Forget Landing Pages, Do a Dabble Class for Your MVP

Last night, Erin Hopmann of Dabble spoke in my Lean Startup Lab class at DePaul. Dabble is a web site that connects adult learners with classes of all sorts (fencing, beer brewing, knitting, etc.), starting at only $20. It’s an attractive value proposition for anyone who has the desire to learn about new things and meet new people, and is obviously an attractive marketing tactic for many businesses.

But as she was talking, I realized that classes could also be an interesting option for an MVP (minimum viable product). In fact, in his book, Running Lean (which I use in my lean startup courses), Ash Maurya specifically mentions that he used free and low-cost classes and seminars to test content for his book, which makes a lot of sense.

But you don’t need to be selling books or training/consulting services to do a class as an MVP.

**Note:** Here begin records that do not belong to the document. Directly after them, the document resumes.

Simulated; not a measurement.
{"formula": "Y6FeSi2S14", "space_group": "P3", "property": "refractive index and optical absorption", "method": {"name": "r²SCAN by independent particles, moved to HSE06's gap, without excitons, local fields, phonons or spin–orbit coupling", "program": "dft", "known_error": "We have no test on magnets, and in our tests on 54 other crystals with direct gaps over 1.2 eV, it missed the refractive index measured below the gap by 3% on average."}, "notes": ["HSE06 can open a false gap in a magnetic chalcogenide, pnictide or intermetallic compound of V, Cr, Fe, Co or Ni that is really a metal, or make a real gap far too wide: in one of our tests three times the measured one.", "The onsets share the error of HSE06's gap. In our tests on 44 magnetic insulators of 3d metals, HSE06 missed the measured gap, mostly an edge of absorption, by 0.7 eV on average, and was usually too wide.", "The remaining notes are on the crystal's structure and ground state.", "r²SCAN can choose the wrong magnetic order, or give one to a crystal that really has none."], "caution": "Some of these results are doubtful; see the notes after them.", "values": {"refractive_index_at_long_wavelengths": 2.38, "electronic_permittivity": 5.68, "refractive_index_at_589_nm": 2.47, "refractive_index_at_589_nm_by_polarisation": {"across c": 2.48, "along c": 2.46}, "birefringence_at_long_wavelengths": 0.019, "birefringence_at_589_nm": 0.024, "abbe_number": 22, "onset_of_direct_absorption_at_1_per_μm_eV": 3.47, "onset_above_band_gap_eV": 0.67, "onset_of_direct_absorption_at_10_per_μm_eV": 4.13, "direct_absorption_at_589_nm_per_μm": 0, "efficiency_of_an_ideal_solar_cell_0.5_μm_thick_by_direct_absorption_percent": 1.7}, "structure": {"cell": {"a": 9.82, "c": 5.695}, "sites": [["Y", "3d", 0.1311, 0.358, 0], ["Y", "3d", 0.356, 0.2253, 0.4982], ["Fe", "1a", 0, 0, 0.7859], ["Si", "1b", "1/3", "2/3", 0.4159], ["Si", "1c", "2/3", "1/3", 0.9094], ["S", "1b", "1/3", "2/3", 0.7841], ["S", "1c", "2/3", "1/3", 0.278], ["S", "3d", 0.0927, 0.2463, 0.5449], ["S", "3d", 0.1057, 0.5832, 0.2678], ["S", "3d", 0.2478, 0.1568, 0.0244], ["S", "3d", 0.5233, 0.1057, 0.7617]], "relaxed_in": "r²SCAN", "starting_structure": "a calculated one from the Materials Project"}, "ground_state": {"method": "r²SCAN", "program": "dft", "energy_above_hull_meV_per_atom": 0, "magnetic_order": "antiferromagnetic", "kind_of_order_is_decided_in_this_method": false}, "notes_on_the_results": {"notes": ["Every transition is moved up by 1.82 eV, which makes the least direct gap 2.82 eV, as in HSE06. The band gap in HSE06 is 2.80 eV, and without phonons nothing is absorbed between the two.", "The transition across r²SCAN's least direct gap is forbidden or nearly so: its Kane energy 2|p|²/m is under 0.01 eV. The first transition at that point whose mean Kane energy is 1 eV or more lies 2.63 eV higher.", "Direct absorption that is under 1 per μm, but can still matter in a thick piece, begins at the least direct gap of 2.82 eV.", "Some polarisation reaches 1 per μm at 2.83 eV, but from 2.90 to 3.44 eV none does, and only at 3.52 eV do they all. By axis, it is first reached at 2.84 eV across c and 3.46 eV along c. In between, the strongest absorption falls back to 0.00 per μm, at 3.00 eV.", "Up to 10 eV, the mean ε₂, smoothed, has a peak of 11 at 7.4 eV.", "Sunlight (AM1.5G) offers 3.1 mA/cm² above the band gap of 2.80 eV, of which a film 500 nm thick on a mirror, with no reflection at its front, absorbs 0.8. With only the radiative loss of a perfect absorber with that gap, a film's efficiency would be 1.7%. That is as uncertain as the absorption near the edge.", "The shift exceeds the gap that it corrects, so the strength of the absorption near the edge is uncertain. Where that absorption is strong, the index is uncertain too, even at long wavelengths. In a magnet one shift for all transitions is crude, and those within an ion's own shell, which colour many such crystals, are missing. Its magnetic order, with its orbitals, has less symmetry than the given structure, and so adds to any difference between polarisations. Domains, or warmth, would average that part out.", "The order of its spins splits polarisations that the given structure makes alike, so the spread of the onsets is unsure, and the birefringence may owe something to that order.", "A weaker band lies below the main absorption, and the onset at 1 per μm may be either's.", "The remaining notes are on the crystal's structure and ground state.", "The magnetic order is undecided, since the lowest states are too close to rank with confidence.", "A distortion to a lower symmetry strains the crystal by up to 0.4% and shifts atoms by up to 0.04 Å, which is averaged out in the structure that is given.", "Without a U, the gap in r²SCAN of a compound with moments on an open d shell can be several times too narrow."]}, "run_times": {"this_property": ["HSE06 single point with band energies (46 atoms, 8 k-points, bands at 4 k-points, spin-polarised): 4.2 min on 32 vCPUs (AMD EPYC).", "r²SCAN single point with independent-particle optics, 2 runs (46 atoms, 48 k-points, spin-polarised): 11 min (1 k-point for the optics, 134 empty bands) and 3.0 h (250 empty bands) on 16 vCPUs (AMD EPYC).", "Together these used 53 vCPU-hours."]}}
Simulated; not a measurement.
{"formula": "Cd2GeP4", "space_group": "Pnma", "property": "point defect", "of": {"defect": "P vacancy", "site": ["P", "4c", 0.0992, 0.25, 0.9621]}, "method": {"name": "DD-RSH-CAM supercell at one k-point, with the atoms held where r²SCAN left them after a search in PBEsol, and corrected for its size", "program": "VASP 6.6.1, with our DFT code for the band gap and the permittivities, and pydefect 0.10.1 for the correction"}, "caution": "Some of these results are doubtful; see the notes after them.", "values": {"host_band_gap_eV": 1.26, "stable_charges": [1, 0, -1, -2], "transition_levels": [{"charges": "+1/0", "above_valence_band_eV": 0.65, "below_conduction_band_eV": 0.61}, {"charges": "0/-1", "above_valence_band_eV": 0.69, "below_conduction_band_eV": 0.57}, {"charges": "-1/-2", "above_valence_band_eV": 1.07, "below_conduction_band_eV": 0.19}]}, "structure": {"cell": {"a": 7.056, "b": 7.043, "c": 12.35}, "sites": [["Cd", "8d", 0.0914, 0.0185, 0.1331], ["Ge", "4c", 0.418, 0.25, 0.9206], ["P", "4c", 0.0959, 0.25, 0.4168], ["P", "4c", 0.0992, 0.25, 0.9621], ["P", "8d", 0.0433, 0.5151, 0.6708]], "relaxed_in": "r²SCAN", "starting_structure": "a guess, made by putting other elements into another crystal's structure, and relaxing or resizing it with learned potentials"}, "ground_state": {"method": "r²SCAN", "program": "our DFT code", "energy_above_hull_meV_per_atom": 31, "magnetic_order": "none"}, "notes_on_the_results": {"notes": ["Charges from +3 to −3 were calculated, in a supercell of 56 atoms whose images lie 10.0 Å apart. There, at one mean-value k-point, away from Γ, VASP relaxed 19 defect structures with PBEsol, and then, with r²SCAN, the best at each charge that the defect held. A relaxation stops, often at its first step in the second functional, once it is predicted to gain under 4 meV more in the first or 8 meV in the second, and that gain is counted. One that runs out of steps may have up to 50 meV left. The size correction (after Kumagai and Oba) uses a static permittivity of 13.5 to 15.4 by axis. Of three sites it is on the one that is lowest at a charge of +1, by 0.73 and 0.80 eV in PBEsol. Its other charges were started only there, and on another site its levels may differ.", "VASP then ran DD-RSH-CAM on five of the defect's structures and on the perfect cell, with the atoms held. Those are the states that were stable in r²SCAN or might become so, and the hybrid hasn't tested any other charge. The valence-band top is the perfect cell's highest level, moved by r²SCAN's step from its k-point to the true top, and the gap of 1.3 eV is DD-RSH-CAM's by our DFT code. DD-RSH-CAM's share of exact exchange falls from 100% at short range to 9% at long range, which is the inverse of the crystal's electronic permittivity, and is half way between at 0.4 Å.", "As the Fermi level rises through the gap, the defect's charge goes from +1 to 0, then −1, then −2. (+1/0) lies 0.65 eV above the valence-band top and 0.61 eV below the conduction-band bottom. (0/−1) lies 0.69 eV above the valence-band top and 0.57 eV below the conduction-band bottom. (−1/−2) lies 1.07 eV above the valence-band top and 0.19 eV below the conduction-band bottom.", "Counting from the valence-band top, the study from r²SCAN's energies, in HSE06's gap of 1.3 eV, has (+1/0) at 0.59 eV; (0/−1) at 0.67 eV; (−1/−2) at 1.02 eV. That puts (+1/0) 0.68 eV, (0/−1) 0.59 eV and (−1/−2) 0.24 eV below HSE06's conduction-band bottom.", "At a charge of +1, its nearest Ge (at first 2.31 Å away) moves about 0.3 Å inwards, and its 4 nearest Cd (at first 2.60 to 2.67 Å away) move by up to 0.3 Å outwards. At a charge of 0, with one unpaired electron and 45% of the atoms' spin on two Cd and one Ge, its nearest Ge (at first 2.31 Å away) moves about 0.3 Å inwards, and its 4 nearest Cd (at first 2.60 to 2.67 Å away) move by up to 0.2 Å outwards and 0.2 Å inwards. At a charge of −1, its nearest Ge (at first 2.31 Å away) moves about 0.3 Å inwards, and its 4 nearest Cd (at first 2.60 to 2.67 Å away) move by 0.1 to 0.4 Å inwards. At a charge of −2, with one unpaired electron and 43% of the atoms' spin on two Cd and one Ge, its nearest Ge (at first 2.31 Å away) moves about 0.25 Å inwards, and its 4 nearest Cd (at first 2.60 to 2.67 Å away) move by 0.1 to 0.4 Å inwards.", "That near the conduction-band bottom, and at so high a charge, (−1/−2) may not lie in the gap at all, given the error of the correction for the cell's size.", "In r²SCAN another spin lay about as low at a charge of −1. The hybrid wasn't run with that spin, so such a charge may be more stable than it seems here.", "The charge 0 is stable by only 0.02 eV, which is within this method's error, so it may not be stable at all.", "The remaining notes are on the crystal's structure and ground state.", "At its size, the gap in r²SCAN is typically 20 to 40% too narrow, by our tests, and can be under half the real one."], "on_the_method": {"known_error": "This sort of defect wasn't checked systematically, but donors' levels deeper than 0.1 eV were 0.4 eV from measured ones on average, and anion vacancies' 0.2 eV."}}, "run_times": {"this_property": ["Our DFT code, r²SCAN DFPT permittivity and Born charges with their ground state (28 atoms, 48 k-points, 320-point k-mesh for the density and further k-points of its own for the field's response): 7.1 min on 16 vCPUs (AMD EPYC).", "Our DFT code, RPA@r²SCAN dielectric matrix at one q-point with its ground state (28 atoms, 2 k-points, 2,561 empty bands, 100 eV screening cutoff): 3.1 min on 16 vCPUs (AMD EPYC).", "Our DFT code, DD-RSH-CAM single point (28 atoms, 24 k-points): 3.2 min on 32 vCPUs (AMD EPYC).", "Our DFT code, DD-RSH-CAM's screened stand-in single point with band energies (28 atoms, 24 k-points, bands at 6 k-points): 5.1 min on 32 vCPUs (AMD EPYC).", "Our DFT code, r²SCAN single point (28 atoms, 18 k-points): 19 s on 4 vCPUs (AMD EPYC).", "Our DFT code, HSE06 single point with band energies (28 atoms, 24 k-points, bands at 6 k-points): 4.4 min on 32 vCPUs (AMD EPYC).", "Our DFT code, r²SCAN single point with band energies (28 atoms, 32 k-points, bands at 4 k-points): 36 s on 4 vCPUs (AMD EPYC).", "Our DFT code, r²SCAN DFPT Γ-point phonons, permittivity and Born charges with their ground state (28 atoms, 48 k-points, 320-point k-mesh for the density and further k-points of its own for the field's response): 7.6 min on 16 vCPUs (AMD EPYC).", "pydefect, finite-size charge corrections, 25 runs: 2 to 3 s each on 4 vCPUs, summing to 61 s.", "Its runs, timed or not, include those on the perfect crystal, and the semilocal search for the defect's structures."]}}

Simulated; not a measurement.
{"formula": "Ba3SrZn2W2O12", "space_group": "R3m", "property": "point defect", "of": {"defect": "Al on Zn's site", "site": ["Zn", "3a", 0, 0, 0.1246]}, "method": {"name": "HSE06 supercell at one k-point, with the atoms held where r²SCAN left them after a search in PBEsol, and corrected for its size", "program": "VASP 6.6.1, with our DFT code for the band gap and the permittivities, and pydefect 0.10.1 for the correction"}, "notes": ["Charges from +1 to −1 were calculated, in a supercell of 60 atoms whose images lie 9.9 Å apart. There, at one mean-value k-point, away from Γ, VASP relaxed eleven defect structures with PBEsol, and then, with r²SCAN, the best at each charge that the defect held. A relaxation stops, often at its first step in the second functional, once it is predicted to gain under 4 meV more in the first or 8 meV in the second, and that gain is counted. One that runs out of steps may have up to 50 meV left. The size correction (after Kumagai and Oba) uses a static permittivity of 34 to 36 by axis. Of two sites it is on the one that is lowest at a charge of +1, by 0.21 eV in PBEsol. Its other charges were started only there, and on another site its levels may differ.", "Only the nearest neighbours are listed, so longer bonds may be left out.", "In such a compound of W, HSE06's gap may be too wide as well as too narrow, and the levels' depths err with it.", "The remaining notes are on the crystal's structure and ground state.", "In a wide-gap oxide of Ti, V, Nb, Ta, Mo or W, the gap in r²SCAN is typically 0 to 15% below the measured edge of absorption, by our tests."], "caution": "Some of these results are doubtful; see the notes after them.", "structure": {"cell": {"a": 5.716, "c": 27.984}, "sites": [["Ba", "3a", 0, 0, 0], ["Ba", "3a", 0, 0, 0.2499], ["Ba", "3a", 0, 0, 0.4997], ["Sr", "3a", 0, 0, 0.7498], ["Zn", "3a", 0, 0, 0.1246], ["Zn", "3a", 0, 0, 0.6251], ["W", "3a", 0, 0, 0.3756], ["W", "3a", 0, 0, 0.8739], ["O", "9b", 0.1576, 0.8424, 0.8339], ["O", "9b", 0.1599, 0.8401, 0.3362], ["O", "9b", 0.1745, 0.8255, 0.0816], ["O", "9b", 0.1748, 0.8252, 0.5806]], "relaxed_in": "r²SCAN", "starting_structure": "a calculated one from the Materials Project"}, "values": {"host_band_gap_eV": 4.48, "stable_charges": null, "transition_levels": [{"charges": "+1/0", "above_valence_band_eV": null, "below_conduction_band_eV": null}]}, "ground_state": {"method": "r²SCAN", "program": "our DFT code", "energy_above_hull_meV_per_atom": 6, "magnetic_order": "none"}, "notes_on_the_results": {"notes": ["VASP then ran HSE06 on two of the defect's structures and on the perfect cell, with the atoms held. Those are the states that were stable in r²SCAN or might become so, and the hybrid hasn't tested any other charge. The valence-band top is the perfect cell's highest level, moved by r²SCAN's step from its k-point to the true top, and the gap of 4.5 eV is HSE06's by our DFT code. These values leave out spin–orbit coupling, which narrows the ground state's gap by 0.09 eV.", "The study in r²SCAN has these doubts. An electron traps itself beside it by 0.59 eV, and in the perfect crystal by 0.46 eV, so the defect hardly binds it, and the energy and levels at a charge of 0 aren't counted. The hybrid ran only on its structures, so a level beside a charge of 0 isn't settled here either.", "As the Fermi level rises through the gap, the defect's charge seems to go from +1 to 0. (+1/0) isn't settled, and came out 4.06 eV above the valence-band top and 0.42 eV below the conduction-band bottom. No negative state was found to be stable in the gap (but no starting structure put a second electron into the first one's distortion).", "Counting from the valence-band top, the study from r²SCAN's energies, in the same gap, has (+1/0) at 3.89 eV. That study's energy at a charge of 0 isn't plain r²SCAN's, whose self-interaction tends to spread a carrier. The trapped electron's energy is taken from its orbital, as calculated in the same structure without that carrier. Not all of that study's levels are settled.", "At a charge of +1, it has 6 O at 1.98 to 2.00 Å, where Zn had 6 O at 2.11 Å. At a charge of 0, with one unpaired electron and 79% of the atoms' spin on one W, it has 6 O at 1.90 to 2.01 Å, where Zn had 6 O at 2.11 Å.", "With self-interaction taken out, the study in r²SCAN traps an electron 0.59 eV from the conduction-band bottom, at a charge of 0. Methods can differ by half an eV or more on such a carrier, even on one structure.", "At a charge of −1 the extra electrons spread widely from each of the search's usual starting structures that settled in PBEsol, whose conduction band lies too low. A DX centre isn't ruled out."], "on_the_method": {"known_error": "Twenty donors' levels were 0.13 eV from measured ones on average, but the eight deeper than 0.1 eV were 0.3 off and the worst 1.2."}}, "run_times": {"this_property": ["Our DFT code, r²SCAN single point (20 atoms, 32 k-points): 15 s on 4 vCPUs (Intel Xeon).", "Our DFT code, HSE06 single point with band energies (20 atoms, 25 k-points, bands at 3 k-points): 63 s on 16 vCPUs (AMD EPYC).", "Our DFT code, r²SCAN single point with band energies (20 atoms, 108 k-points, bands at 4 k-points): 24 s on 4 vCPUs (Intel Xeon).", "Our DFT code, r²SCAN DFPT Γ-point phonons, permittivity and Born charges with their ground state (20 atoms, 32 k-points, further k-points of its own for the field's response): 41 s on 16 vCPUs (AMD EPYC).", "pydefect, finite-size charge corrections, 16 runs: 2 to 3 s each on 4 vCPUs, summing to 37 s.", "Its runs, timed or not, include those on the perfect crystal, and the semilocal search for the defect's structures."]}}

  • A founder of a social networking app could do a class on how to connect with people of like interests.
  • A restauranteur could do a class on his particular cuisine.
  • A travel startup founder could do a class on “how to pack your luggage”.
  • A B2B human resources software provider could do a class on how to write effective performance appraisals.

Doing a class not only forces you to organize your thoughts and approach things professionally, it attracts a very focused market. For many startups, it presents an opportunity to test out features of their product or service and get validated learning from a targeted group of potential customers, with very little at stake.

One of the challenges of doing any class, of course, is the marketing. But Dabble is an active marketplace with thousands of subscribers – Dabblers – and 60% of them take more than one class. Therefore, that part of the work is greatly reduced for someone testing out a class concept, and there’s added credibility by having the class offered through a third-party site.

Landing pages, long a stalwart of low-fidelity MVPs, have their place in the lean startup process but are most appropriate for web startups and aren’t terribly effective at connecting with real customers. Classes, on the other hand, take things one step further by bringing you face-to-face with actual potential customers who actually pay for something.

And starting at $20, I can’t think of a better place to begin than Dabble.